Monday on CNN’s “The Lead,” host Jake Tapper asked former top Obama advisor and new CNN contributor Dan Pfeiffer if Americans don’t trust government because President Barack Obama didn’t hold the Director of National Intelligence James Clapper responsible for “lying” to Congress about the NSA’s mass data collection.
Tapper said, “I want to turn to the struggle that the White House is facing right now in terms of its national security message and the fact that the president clearly wanted those powers in the Patriot Act renewed. They were not ultimately renewed. I understand the Republicans control both the House and Senate, but some look at this and see a larger problem. Ron Fournier, for example, writing in the National Journal, said ‘the greatest threat to democracy is not the rise of ISIS, Iran and lone wolf attacks. The greatest threat is this — Americans no longer trusting the people and institutions protecting them.’ Fournier goes on to argue one of the reasons for that is James Clapper not being honest about the collection of data and President Obama not holding him accountable.
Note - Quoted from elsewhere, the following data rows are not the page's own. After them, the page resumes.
1. Ti₃NbO₆ in R3: r²SCAN bulk elastic modulus 225 GPa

Simulation summary

Crystal & Symmetry & Method & Lowest optical phonon at the zone centre (negative if imaginary) [cm⁻¹] \\
\hline
MoGeSi & C2/m & SevenNet-l3i5 (machine-learned potential) & 119.2 \\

First-principles data

gas-phase reaction Si(NEtMe)(OMe)3 → Si(NEtMe)(OMe)2 + OMe
functional: PBE0-D3(BJ)
Si-O bond length to the leaving ligand in the reactant: 1.637 angstrom
summed Wiberg-Mayer bond order to the departing ligand: 0.75
relaxed bond stiffness (inverse compliance) of the bond being cleaved: 466 N/m
atoms-in-molecules (AIM) charge on the leaving ligand in the reactant: -0.83 e
electronic dissociation energy to unrelaxed fragments: 510 kJ mol⁻¹

gas-phase reaction Si(OMe)3(OiPr) → Si(OMe)3 + OiPr
functional: PBE0-D3(BJ)
Si-O bond length to the leaving ligand in the reactant: 1.622 angstrom
summed Wiberg-Mayer bond order to the departing ligand: 0.78
relaxed bond stiffness (inverse compliance) of the bond being cleaved: 501 N/m
atoms-in-molecules (AIM) charge on the leaving ligand in the reactant: -0.81 e
electronic dissociation energy to unrelaxed fragments: 522 kJ mol⁻¹

the gas-phase reaction SiMe3(OMe) → SiMe3 + OMe
functional: PBE0-D3(BJ)
Si-O bond length to the leaving ligand in the reactant: 1.656 angstrom
summed Wiberg-Mayer bond order to the departing ligand: 0.77
relaxed bond stiffness (inverse compliance) of the bond being cleaved: 433 N/m
atoms-in-molecules (AIM) charge on the leaving ligand in the reactant: -0.84 e
electronic dissociation energy to unrelaxed fragments: 480 kJ mol⁻¹

gas-phase reaction SiCl2(OiPr)2 → SiCl2(OiPr) + OiPr
functional: PBE0-D3(BJ)
Si-O bond length to the leaving ligand in the reactant: 1.604 angstrom
summed Wiberg-Mayer bond order to the departing ligand: 0.82
relaxed bond stiffness (inverse compliance) of the bond being cleaved: 542 N/m
atoms-in-molecules (AIM) charge on the leaving ligand in the reactant: -0.79 e
electronic dissociation energy to unrelaxed fragments: 501 kJ mol⁻¹

the gas-phase reaction Si(OMe)3(OtBu) → Si(OMe)2(OtBu) + OMe
functional: PBE0-D3(BJ)
Si-O bond length to the leaving ligand in the reactant: 1.628 angstrom
summed Wiberg-Mayer bond order to the departing ligand: 0.76
relaxed bond stiffness (inverse compliance) of the bond being cleaved: 487 N/m
atoms-in-molecules (AIM) charge on the leaving ligand in the reactant: -0.82 e
electronic dissociation energy to unrelaxed fragments: 514 kJ mol⁻¹

gas-phase reaction Si(OMe)3(Me-amd) → Si(OMe)2(Me-amd) + OMe, Me-amd: N,N'-dimethylacetamidinato
functional: PBE0-D3(BJ)
Si-O bond length to the leaving ligand in the reactant: 1.638 angstrom
summed Wiberg-Mayer bond order to the departing ligand: 0.74
relaxed bond stiffness (inverse compliance) of the bond being cleaved: 457 N/m
atoms-in-molecules (AIM) charge on the leaving ligand in the reactant: -0.82 e
electronic dissociation energy to unrelaxed fragments: 519 kJ mol⁻¹

the gas-phase reaction SiH3(OMe) → SiH3 + OMe
functional: PBE0-D3(BJ)
Si-O bond length to the leaving ligand in the reactant: 1.642 angstrom
summed Wiberg-Mayer bond order to the departing ligand: 0.79
relaxed bond stiffness (inverse compliance) of the bond being cleaved: 468 N/m
atoms-in-molecules (AIM) charge on the leaving ligand in the reactant: -0.82 e
electronic dissociation energy to unrelaxed fragments: 455 kJ mol⁻¹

Is that a fair analysis?”
Pfeiffer answered, “Look, I don’t know I would say it’s the greatest threat to democracy, but decreasing trust in public institutions, something going on for decades in this country, is a real problem in our democracy and incumbent upon every president, this one included, to rebuild that, and they have to work hard on that, no doubt.”
Tapper continued, “Don’t you think that not holding James Clapper accountable, not even expressing publicly dismay with the fact that—I think it’s tough to argue he did anything but lie before Congress and the American people about the metadata program—you can argue he did it for national security, but clearly he was lying. Then not even expressing dismay, hurt, ultimately the president’s ability to keep the power he wanted to keep?”
Pfeiffer replied, “I don’t think that’s true in this case. We had a specific problem in this country about trying to get the Patriot Act renewed. It was a problem between the junior senator in Kentucky and the senate majority leader from Kentucky. That doesn’t go to the I don’t think Rand Paul is making his campaign decisions because of what the president did.”